My quality of life at any time in my past was notably better than what I see as the normal quality of life for people of that age and that economic status now.
And if nothing changes in this setup, I see no prospect of significant numbers of them achieving greater prosperity via moderate habits and prudent decisions over time, as I did. So as they age, most of them, they will remain worse off than I was and am on average - unless current trends are reversed, and government improved.
Meanwhile: Nothing on the internet is "free" - the cost of obtaining and maintaining a serviceable internet connection varies by person (education, etc) and by need, but is almost always higher than the 4.95 @month I paid for phone and library services back in the day. (Complete services - including maintenance and repair of the phone. The local library in my high school town - population 17,000 - had entire shelves of books detailing home repair, car repair, skill acquisition, etc. Not only that, they would order books to lend you. The price was a few pennies on the local property tax bill. I learned how to swim well from a library book). Worse, Americans pay significantly more than other nationalities (two and three times as much) for any given level of internet service - and often cannot obtain what is standard in other places at any price.

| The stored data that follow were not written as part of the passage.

# Learned estimates of DFT results for known or invented materials (not calculations)

With ML-HSE06+SOC, we obtain for Si0.15625Ge0.84375/Si0.25Ge0.75 on Si0.75Ge0.25(001) (remark: this method failed a lab check) a conduction band discontinuity ΔEc (positive if higher in Si0.25Ge0.75) of 0.0 eV.

With ML-r2SCAN, we obtain for As4MgO12Sn in Pm a static dielectric constant κ of 11.

Calculations on the Eu4O6Zn (10-10) surface in R-3c with ML-RPBE yield an O adsorption energy (RPBE) of 0.8 eV.

With an ML model of the study of adsorption in HSE06 (starting from r2SCAN's structures), we obtain for the (001) surface of La4PdGe in Pmmn a HSE06 adsorption energy of OH of -2.4 eV.

With ML-r2SCAN+rVV10 with HSE06 band edges, we obtain for the Ta(110)/BeSiN2(100) interface (remark: this method failed a lab check) an n-type Schottky barrier height of 3.1 eV.

Calculations on Sr6InGa2Bi in Cmcm with ML-r2SCAN, quasi-harmonic to first order yield a mean linear thermal expansion coefficient at 300 K from r2SCAN of 18 ppm/°C.

With ML-r2SCAN+rVV10, we obtain for Fm-3m Pt(110) on Cm AlGa3N4(010) [wurtzite (11-20)] (remark: this method failed a lab check) a work of separation of 2.5 J m⁻².

Calculations on AgCa2F8 in R3 with ML-r2SCAN yield a hole mass of 16 m0.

# Learned estimates of DFT results for possibly hypothetical materials

compound  symmetry  case  functional  remark  result
amorphous La$_{0.8}$Ti$_{0.2}$O$_{1.6}$/4H-SiC heterojunction  -  -  ML-r2SCAN with hybrid band edges  a learned potential made the glass; this method failed a lab check  electron barrier 0.30 eV
(021) monoclinic SrY$_{2}$F$_{8}$ surface  C2/m  -  ML-r2SCAN meta-GGA  -  surface energy 0.59 J/m2
bilayer VRuTe4  -  -  ML-r2SCAN+rVV10  this method failed a lab check  work of separation 0.383 J/m²
Ba2YScS5  Cmc21  neutral Sc vacancy, Sc-rich  ML-r2SCAN+rVV10  -  formation energy 8.44 eV
ZrCo2SiC  Cmcm  (010) surface  ML-r2SCAN meta-GGA  -  surface energy 2.38 J/m2
hexagonal La$_{10}$Sc$_{5}$Si$_{6}$P$_{3}$O$_{39}$  P6$_{3}$/m  -  ML-r2SCAN, quasi-harmonic to first order  -  mean linear thermal expansion at 300 K by r2SCAN 6.7 10⁻⁶/K
orthorhombic CsVO$_{2}$(NO$_{3}$)$_{2}$  P2$_{1}$2$_{1}$2$_{1}$  -  ML-r2SCAN meta-GGA  -  electron effective mass 9.4 m_e
orthorhombic disodium oxalate  Pbam  -  ML-r2SCAN meta-GGA  without LO-TO splitting  highest zone-center phonon 1722 cm-1
In0.375Ga0.625As0.8125Sb0.1875/GaAs0.5625P0.4375 on GaAs(001)  -  -  ML-HSE06 with spin–orbit coupling  this method failed a lab check  hole barrier from the first layer into the second 0.58 eV
AlInP$_{2}$(100) [zincblende (110)] grown on GaSb(111)A  -  -  ML-r2SCAN+rVV10 with HSE06 band edges  -  valence offset (film less substrate) -1.02 eV
monolayer SnSe on Ir(100)  -  -  ML-r2SCAN+rVV10 with HSE06 band edges  this method failed a lab check  electron barrier 0.59 eV
amorphous cobalt-niobium-iron-boron (56 at.% Co, 6 at.% Nb, 6 at.% Fe and 32 at.% B)  -  -  ML-r2SCAN meta-GGA  a learned potential made the glass  formation energy -0.07 eV/atom
Mg2Si2NP3  C2  -  ML-r2SCAN meta-GGA  -  static dielectric constant 10.2
amorphous Si$_{36.2}$Ca$_{2.3}$O$_{35}$N$_{26.4}$  -  -  ML-r2SCAN+rVV10  a learned potential made the glass  density 2.68 g/cm³
(111) triclinic C$_{30}$H$_{20}$Cl$_{2}$ surface  P$\bar{1}$  -  ML-r2SCAN+rVV10  -  ionization potential 5.15 eV
Zn3Sb2O6  Pbam  (121) surface  ML-r2SCAN meta-GGA  -  ionization potential 6.14 eV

Low prices at big box stores often require a working car. That's a high cost (the burden of parking tickets alone, in the inner city, is a significant economic factor.) And it's almost impossible to get a job without a cell phone - again, a significant cost.
The small hardware and durable goods stores of my past city neighborhoods carried what the local community actually needed - such as plumbing supplies exactly matched to what was actually installed in the aging housing stock in the immediate vicinity, sold with specific instructions on how to handle whatever problem had come up. The big box stores do not carry such things even today, and as far as getting good advice one is lucky to find someone who can point to the right shelf of stuff that doesn't fit. (I recently found what may be the last remaining source in my region for a really good snow shovel - long handle, wide steel blade, push style, triangle brace. It's a small feed store catering to hobby farms, people with pet horses and goats, etc. Compared with the situation if such stores vanished completely, my quality of life after a snowstorm is much improved. That makes it better, in that specific way, than anyone's who has to deal with snow using the shovels found at big box stores.
Also,
1) the low prices are a consequence of cost savings via centralized manufacture and shipping innovations - those cost savings would be available to the small stores of today, rather than bound up in vertical integration and other forms of monopsomy and monopoly, under better government.
2) anyone who regards lower prices for airplane tickets as a significant improvement in the lifestyle of the low and middle class American is not in contact with economic reality in this country.
3) no estimate of quality of life that omits debt is worth a minute's attention.